### WORK REQUEST
Copy out all of the data that follows, exactly as it appears.

### DATA EXCERPT
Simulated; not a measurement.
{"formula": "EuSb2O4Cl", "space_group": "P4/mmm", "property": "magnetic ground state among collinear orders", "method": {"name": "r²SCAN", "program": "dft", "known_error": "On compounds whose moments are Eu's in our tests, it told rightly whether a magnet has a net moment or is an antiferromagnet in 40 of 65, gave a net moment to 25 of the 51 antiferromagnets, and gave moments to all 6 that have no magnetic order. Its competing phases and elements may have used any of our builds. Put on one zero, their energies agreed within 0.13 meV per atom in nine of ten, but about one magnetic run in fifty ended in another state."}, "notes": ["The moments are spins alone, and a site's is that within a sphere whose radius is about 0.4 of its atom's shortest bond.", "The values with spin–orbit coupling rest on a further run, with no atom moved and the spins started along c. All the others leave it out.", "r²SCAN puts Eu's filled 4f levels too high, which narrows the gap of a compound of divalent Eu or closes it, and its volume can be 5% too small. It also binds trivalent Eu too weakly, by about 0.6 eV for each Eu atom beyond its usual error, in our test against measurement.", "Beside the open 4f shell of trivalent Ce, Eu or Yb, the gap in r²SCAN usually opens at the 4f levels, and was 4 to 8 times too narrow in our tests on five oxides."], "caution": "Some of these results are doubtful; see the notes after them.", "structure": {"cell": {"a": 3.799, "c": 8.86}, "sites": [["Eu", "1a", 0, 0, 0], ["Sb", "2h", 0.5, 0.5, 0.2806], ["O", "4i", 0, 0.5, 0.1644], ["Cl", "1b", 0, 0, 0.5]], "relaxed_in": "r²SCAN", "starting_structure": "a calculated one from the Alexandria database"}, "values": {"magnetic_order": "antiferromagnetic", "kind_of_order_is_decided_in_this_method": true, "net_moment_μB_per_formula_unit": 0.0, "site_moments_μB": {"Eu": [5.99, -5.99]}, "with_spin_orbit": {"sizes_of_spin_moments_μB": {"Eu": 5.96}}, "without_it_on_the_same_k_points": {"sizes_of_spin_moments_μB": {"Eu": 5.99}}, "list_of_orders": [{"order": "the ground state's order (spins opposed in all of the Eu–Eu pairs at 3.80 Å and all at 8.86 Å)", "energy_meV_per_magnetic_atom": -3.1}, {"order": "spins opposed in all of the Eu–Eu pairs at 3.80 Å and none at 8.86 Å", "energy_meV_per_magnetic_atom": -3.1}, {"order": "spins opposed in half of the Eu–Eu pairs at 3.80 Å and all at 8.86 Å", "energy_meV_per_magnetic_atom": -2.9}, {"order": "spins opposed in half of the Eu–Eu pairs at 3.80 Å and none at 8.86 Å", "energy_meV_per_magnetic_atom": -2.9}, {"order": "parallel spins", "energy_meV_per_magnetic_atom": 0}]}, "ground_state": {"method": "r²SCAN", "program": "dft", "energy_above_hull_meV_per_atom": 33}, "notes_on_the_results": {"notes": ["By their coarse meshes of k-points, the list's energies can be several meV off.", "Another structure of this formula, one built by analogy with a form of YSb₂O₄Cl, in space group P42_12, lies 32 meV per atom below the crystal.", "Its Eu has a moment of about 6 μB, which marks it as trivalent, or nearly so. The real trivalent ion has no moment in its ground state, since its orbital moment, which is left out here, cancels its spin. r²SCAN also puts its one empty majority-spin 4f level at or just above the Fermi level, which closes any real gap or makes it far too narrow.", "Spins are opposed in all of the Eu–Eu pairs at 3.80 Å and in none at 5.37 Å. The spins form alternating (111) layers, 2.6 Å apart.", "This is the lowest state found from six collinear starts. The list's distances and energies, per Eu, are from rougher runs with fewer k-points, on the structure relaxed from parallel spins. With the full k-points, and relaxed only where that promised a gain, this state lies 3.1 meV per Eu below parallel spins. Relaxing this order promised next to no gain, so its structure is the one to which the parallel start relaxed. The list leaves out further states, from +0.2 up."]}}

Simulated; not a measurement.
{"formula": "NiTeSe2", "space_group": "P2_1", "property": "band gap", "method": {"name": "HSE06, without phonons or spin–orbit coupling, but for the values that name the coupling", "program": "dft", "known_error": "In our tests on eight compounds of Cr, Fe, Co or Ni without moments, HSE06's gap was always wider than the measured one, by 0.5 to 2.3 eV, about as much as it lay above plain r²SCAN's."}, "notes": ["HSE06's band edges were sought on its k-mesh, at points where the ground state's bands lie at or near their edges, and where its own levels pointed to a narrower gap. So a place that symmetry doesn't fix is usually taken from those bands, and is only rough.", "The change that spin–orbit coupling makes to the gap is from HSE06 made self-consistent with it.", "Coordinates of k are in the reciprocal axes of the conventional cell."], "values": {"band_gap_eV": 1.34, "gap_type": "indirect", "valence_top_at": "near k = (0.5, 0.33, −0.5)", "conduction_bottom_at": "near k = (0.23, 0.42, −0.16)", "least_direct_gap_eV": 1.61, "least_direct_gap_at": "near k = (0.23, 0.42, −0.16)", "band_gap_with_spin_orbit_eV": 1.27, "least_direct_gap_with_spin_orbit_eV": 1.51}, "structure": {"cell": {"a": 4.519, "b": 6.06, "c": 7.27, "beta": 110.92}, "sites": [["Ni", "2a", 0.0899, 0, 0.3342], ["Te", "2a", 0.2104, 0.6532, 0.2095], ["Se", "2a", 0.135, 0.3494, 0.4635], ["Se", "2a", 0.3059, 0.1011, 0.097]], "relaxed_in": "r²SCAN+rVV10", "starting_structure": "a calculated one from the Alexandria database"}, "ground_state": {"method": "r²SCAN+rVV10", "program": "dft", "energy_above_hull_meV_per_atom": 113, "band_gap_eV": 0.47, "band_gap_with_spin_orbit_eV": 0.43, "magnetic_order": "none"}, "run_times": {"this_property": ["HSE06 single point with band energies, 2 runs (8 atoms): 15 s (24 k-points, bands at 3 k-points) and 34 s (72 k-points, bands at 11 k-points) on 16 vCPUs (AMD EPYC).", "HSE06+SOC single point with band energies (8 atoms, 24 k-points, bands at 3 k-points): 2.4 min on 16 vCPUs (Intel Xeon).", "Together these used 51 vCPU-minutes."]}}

### RESULT OF THE TASK
Simulated; not a measurement.
{"formula": "EuSb2O4Cl", "space_group": "P4/mmm", "property": "magnetic ground state among collinear orders", "method": {"name": "r²SCAN", "program": "dft", "known_error": "On compounds whose moments are Eu's in our tests, it told rightly whether a magnet has a net moment or is an antiferromagnet in 40 of 65, gave a net moment to 25 of the 51 antiferromagnets, and gave moments to all 6 that have no magnetic order. Its competing phases and elements may have used any of our builds. Put on one zero, their energies agreed within 0.13 meV per atom in nine of ten, but about one magnetic run in fifty ended in another state."}, "notes": ["The moments are spins alone, and a site's is that within a sphere whose radius is about 0.4 of its atom's shortest bond.", "The values with spin–orbit coupling rest on a further run, with no atom moved and the spins started along c. All the others leave it out.", "r²SCAN puts Eu's filled 4f levels too high, which narrows the gap of a compound of divalent Eu or closes it, and its volume can be 5% too small. It also binds trivalent Eu too weakly, by about 0.6 eV for each Eu atom beyond its usual error, in our test against measurement.", "Beside the open 4f shell of trivalent Ce, Eu or Yb, the gap in r²SCAN usually opens at the 4f levels, and was 4 to 8 times too narrow in our tests on five oxides."], "caution": "Some of these results are doubtful; see the notes after them.", "structure": {"cell": {"a": 3.799, "c": 8.86}, "sites": [["Eu", "1a", 0, 0, 0], ["Sb", "2h", 0.5, 0.5, 0.2806], ["O", "4i", 0, 0.5, 0.1644], ["Cl", "1b", 0, 0, 0.5]], "relaxed_in": "r²SCAN", "starting_structure": "a calculated one from the Alexandria database"}, "values": {"magnetic_order": "antiferromagnetic", "kind_of_order_is_decided_in_this_method": true, "net_moment_μB_per_formula_unit": 0.0, "site_moments_μB": {"Eu": [5.99, -5.99]}, "with_spin_orbit": {"sizes_of_spin_moments_μB": {"Eu": 5.96}}, "without_it_on_the_same_k_points": {"sizes_of_spin_moments_μB": {"Eu": 5.99}}, "list_of_orders": [{"order": "the ground state's order (spins opposed in all of the Eu–Eu pairs at 3.80 Å and all at 8.86 Å)", "energy_meV_per_magnetic_atom": -3.1}, {"order": "spins opposed in all of the Eu–Eu pairs at 3.80 Å and none at 8.86 Å", "energy_meV_per_magnetic_atom": -3.1}, {"order": "spins opposed in half of the Eu–Eu pairs at 3.80 Å and all at 8.86 Å", "energy_meV_per_magnetic_atom": -2.9}, {"order": "spins opposed in half of the Eu–Eu pairs at 3.80 Å and none at 8.86 Å", "energy_meV_per_magnetic_atom": -2.9}, {"order": "parallel spins", "energy_meV_per_magnetic_atom": 0}]}, "ground_state": {"method": "r²SCAN", "program": "dft", "energy_above_hull_meV_per_atom": 33}, "notes_on_the_results": {"notes": ["By their coarse meshes of k-points, the list's energies can be several meV off.", "Another structure of this formula, one built by analogy with a form of YSb₂O₄Cl, in space group P42_12, lies 32 meV per atom below the crystal.", "Its Eu has a moment of about 6 μB, which marks it as trivalent, or nearly so. The real trivalent ion has no moment in its ground state, since its orbital moment, which is left out here, cancels its spin. r²SCAN also puts its one empty majority-spin 4f level at or just above the Fermi level, which closes any real gap or makes it far too narrow.", "Spins are opposed in all of the Eu–Eu pairs at 3.80 Å and in none at 5.37 Å. The spins form alternating (111) layers, 2.6 Å apart.", "This is the lowest state found from six collinear starts. The list's distances and energies, per Eu, are from rougher runs with fewer k-points, on the structure relaxed from parallel spins. With the full k-points, and relaxed only where that promised a gain, this state lies 3.1 meV per Eu below parallel spins. Relaxing this order promised next to no gain, so its structure is the one to which the parallel start relaxed. The list leaves out further states, from +0.2 up."]}}

Simulated; not a measurement.
{"formula": "NiTeSe2", "space_group": "P2_1", "property": "band gap", "method": {"name": "HSE06, without phonons or spin–orbit coupling, but for the values that name the coupling", "program": "dft", "known_error": "In our tests on eight compounds of Cr, Fe, Co or Ni without moments, HSE06's gap was always wider than the measured one, by 0.5 to 2.3 eV, about as much as it lay above plain r²SCAN's."}, "notes": ["HSE06's band edges were sought on its k-mesh, at points where the ground state's bands lie at or near their edges, and where its own levels pointed to a narrower gap. So a place that symmetry doesn't fix is usually taken from those bands, and is only rough.", "The change that spin–orbit coupling makes to the gap is from HSE06 made self-consistent with it.", "Coordinates of k are in the reciprocal axes of the conventional cell."], "values": {"band_gap_eV": 1.34, "gap_type": "indirect", "valence_top_at": "near k = (0.5, 0.33, −0.5)", "conduction_bottom_at": "near k = (0.23, 0.42, −0.16)", "least_direct_gap_eV": 1.61, "least_direct_gap_at": "near k = (0.23, 0.42, −0.16)", "band_gap_with_spin_orbit_eV": 1.27, "least_direct_gap_with_spin_orbit_eV": 1.51}, "structure": {"cell": {"a": 4.519, "b": 6.06, "c": 7.27, "beta": 110.92}, "sites": [["Ni", "2a", 0.0899, 0, 0.3342], ["Te", "2a", 0.2104, 0.6532, 0.2095], ["Se", "2a", 0.135, 0.3494, 0.4635], ["Se", "2a", 0.3059, 0.1011, 0.097]], "relaxed_in": "r²SCAN+rVV10", "starting_structure": "a calculated one from the Alexandria database"}, "ground_state": {"method": "r²SCAN+rVV10", "program": "dft", "energy_above_hull_meV_per_atom": 113, "band_gap_eV": 0.47, "band_gap_with_spin_orbit_eV": 0.43, "magnetic_order": "none"}, "run_times": {"this_property": ["HSE06 single point with band energies, 2 runs (8 atoms): 15 s (24 k-points, bands at 3 k-points) and 34 s (72 k-points, bands at 11 k-points) on 16 vCPUs (AMD EPYC).", "HSE06+SOC single point with band energies (8 atoms, 24 k-points, bands at 3 k-points): 2.4 min on 16 vCPUs (Intel Xeon).", "Together these used 51 vCPU-minutes."]}}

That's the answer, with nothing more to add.